Activity
In the lines below, look for "band". Copy each line where it appears.

Extracted information: Begin

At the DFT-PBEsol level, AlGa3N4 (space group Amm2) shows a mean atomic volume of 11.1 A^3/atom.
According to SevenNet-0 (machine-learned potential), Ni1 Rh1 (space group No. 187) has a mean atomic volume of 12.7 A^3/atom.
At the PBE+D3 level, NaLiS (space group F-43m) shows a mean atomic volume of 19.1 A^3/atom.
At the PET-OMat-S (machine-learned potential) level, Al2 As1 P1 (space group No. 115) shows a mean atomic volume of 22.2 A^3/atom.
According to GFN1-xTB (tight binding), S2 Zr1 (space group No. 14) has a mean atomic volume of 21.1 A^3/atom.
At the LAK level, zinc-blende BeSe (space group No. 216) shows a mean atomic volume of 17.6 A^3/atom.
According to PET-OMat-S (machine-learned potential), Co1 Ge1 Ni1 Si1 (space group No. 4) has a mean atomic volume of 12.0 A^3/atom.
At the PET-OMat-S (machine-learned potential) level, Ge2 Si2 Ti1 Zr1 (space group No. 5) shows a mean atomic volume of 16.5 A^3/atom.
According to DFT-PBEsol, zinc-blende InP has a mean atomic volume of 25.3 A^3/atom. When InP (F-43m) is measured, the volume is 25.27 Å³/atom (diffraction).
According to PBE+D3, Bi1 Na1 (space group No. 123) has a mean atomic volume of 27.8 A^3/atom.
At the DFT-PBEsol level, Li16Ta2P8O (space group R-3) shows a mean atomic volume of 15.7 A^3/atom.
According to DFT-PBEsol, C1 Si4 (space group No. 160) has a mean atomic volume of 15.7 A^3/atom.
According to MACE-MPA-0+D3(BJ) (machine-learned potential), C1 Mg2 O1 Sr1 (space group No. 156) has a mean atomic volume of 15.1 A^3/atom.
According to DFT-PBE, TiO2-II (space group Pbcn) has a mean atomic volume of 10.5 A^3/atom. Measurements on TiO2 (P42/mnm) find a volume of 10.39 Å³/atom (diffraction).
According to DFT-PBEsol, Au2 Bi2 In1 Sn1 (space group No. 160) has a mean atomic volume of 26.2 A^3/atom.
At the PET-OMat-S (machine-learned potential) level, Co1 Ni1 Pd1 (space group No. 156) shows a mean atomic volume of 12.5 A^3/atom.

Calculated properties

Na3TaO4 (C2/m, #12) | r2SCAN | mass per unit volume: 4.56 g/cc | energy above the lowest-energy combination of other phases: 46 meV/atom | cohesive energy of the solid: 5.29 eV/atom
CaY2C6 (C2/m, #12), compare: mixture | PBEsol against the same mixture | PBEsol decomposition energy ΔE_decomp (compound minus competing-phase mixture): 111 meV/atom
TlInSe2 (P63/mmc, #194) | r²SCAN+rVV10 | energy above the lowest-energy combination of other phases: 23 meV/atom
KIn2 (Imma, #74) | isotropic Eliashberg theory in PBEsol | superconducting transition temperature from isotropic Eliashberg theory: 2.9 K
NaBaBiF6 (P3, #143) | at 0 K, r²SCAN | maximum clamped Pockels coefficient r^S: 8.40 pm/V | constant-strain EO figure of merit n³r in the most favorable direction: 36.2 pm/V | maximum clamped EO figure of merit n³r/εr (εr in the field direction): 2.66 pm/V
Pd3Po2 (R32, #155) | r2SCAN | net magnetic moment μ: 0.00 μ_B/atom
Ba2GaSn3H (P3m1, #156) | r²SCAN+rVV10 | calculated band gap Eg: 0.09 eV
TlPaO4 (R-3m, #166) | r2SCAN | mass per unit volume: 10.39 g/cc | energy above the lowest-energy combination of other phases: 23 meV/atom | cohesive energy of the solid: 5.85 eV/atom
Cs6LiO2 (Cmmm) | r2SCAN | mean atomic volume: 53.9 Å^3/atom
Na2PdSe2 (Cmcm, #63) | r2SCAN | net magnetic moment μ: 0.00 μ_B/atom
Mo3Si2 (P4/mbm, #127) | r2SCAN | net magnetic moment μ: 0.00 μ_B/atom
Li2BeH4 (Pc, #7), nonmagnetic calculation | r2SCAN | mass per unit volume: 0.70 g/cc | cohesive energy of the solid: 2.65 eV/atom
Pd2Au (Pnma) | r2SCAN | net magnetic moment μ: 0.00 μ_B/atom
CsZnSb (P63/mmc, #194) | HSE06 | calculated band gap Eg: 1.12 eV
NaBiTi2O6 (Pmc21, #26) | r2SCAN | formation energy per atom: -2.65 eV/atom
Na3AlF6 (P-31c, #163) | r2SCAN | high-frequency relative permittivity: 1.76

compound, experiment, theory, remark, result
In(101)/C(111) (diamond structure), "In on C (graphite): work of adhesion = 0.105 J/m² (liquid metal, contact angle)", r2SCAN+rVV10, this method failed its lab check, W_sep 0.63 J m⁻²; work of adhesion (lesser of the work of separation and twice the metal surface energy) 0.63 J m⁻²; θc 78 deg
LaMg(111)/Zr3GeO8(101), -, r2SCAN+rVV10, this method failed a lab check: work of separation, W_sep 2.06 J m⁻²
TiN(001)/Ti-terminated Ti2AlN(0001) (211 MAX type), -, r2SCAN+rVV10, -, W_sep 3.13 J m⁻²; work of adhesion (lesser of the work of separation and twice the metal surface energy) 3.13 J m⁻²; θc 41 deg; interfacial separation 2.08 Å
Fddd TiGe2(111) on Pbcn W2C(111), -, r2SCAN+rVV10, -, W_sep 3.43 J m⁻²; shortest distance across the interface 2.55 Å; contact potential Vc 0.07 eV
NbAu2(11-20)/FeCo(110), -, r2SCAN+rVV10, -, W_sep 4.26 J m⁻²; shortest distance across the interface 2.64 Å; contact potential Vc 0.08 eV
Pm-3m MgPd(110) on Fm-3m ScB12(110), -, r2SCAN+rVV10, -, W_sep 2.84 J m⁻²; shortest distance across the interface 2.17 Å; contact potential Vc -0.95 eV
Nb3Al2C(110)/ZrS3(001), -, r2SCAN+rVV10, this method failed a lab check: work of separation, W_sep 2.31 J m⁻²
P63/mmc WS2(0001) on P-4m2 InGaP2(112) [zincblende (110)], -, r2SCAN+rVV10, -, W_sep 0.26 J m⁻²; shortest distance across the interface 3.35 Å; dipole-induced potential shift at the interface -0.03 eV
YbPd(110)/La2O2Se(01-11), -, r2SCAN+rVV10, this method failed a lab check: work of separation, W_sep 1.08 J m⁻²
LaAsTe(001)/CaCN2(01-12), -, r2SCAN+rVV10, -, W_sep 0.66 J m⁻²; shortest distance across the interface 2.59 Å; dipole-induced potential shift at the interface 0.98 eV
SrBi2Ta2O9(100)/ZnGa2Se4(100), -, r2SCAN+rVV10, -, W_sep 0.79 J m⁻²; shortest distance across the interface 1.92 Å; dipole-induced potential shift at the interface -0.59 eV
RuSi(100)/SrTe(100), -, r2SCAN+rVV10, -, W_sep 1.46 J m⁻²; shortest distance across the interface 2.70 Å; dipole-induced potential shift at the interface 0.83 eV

Extracted information: End

Task output
Ba2GaSn3H (P3m1, #156) | r²SCAN+rVV10 | calculated band gap Eg: 0.09 eV
CsZnSb (P63/mmc, #194) | HSE06 | calculated band gap Eg: 1.12 eV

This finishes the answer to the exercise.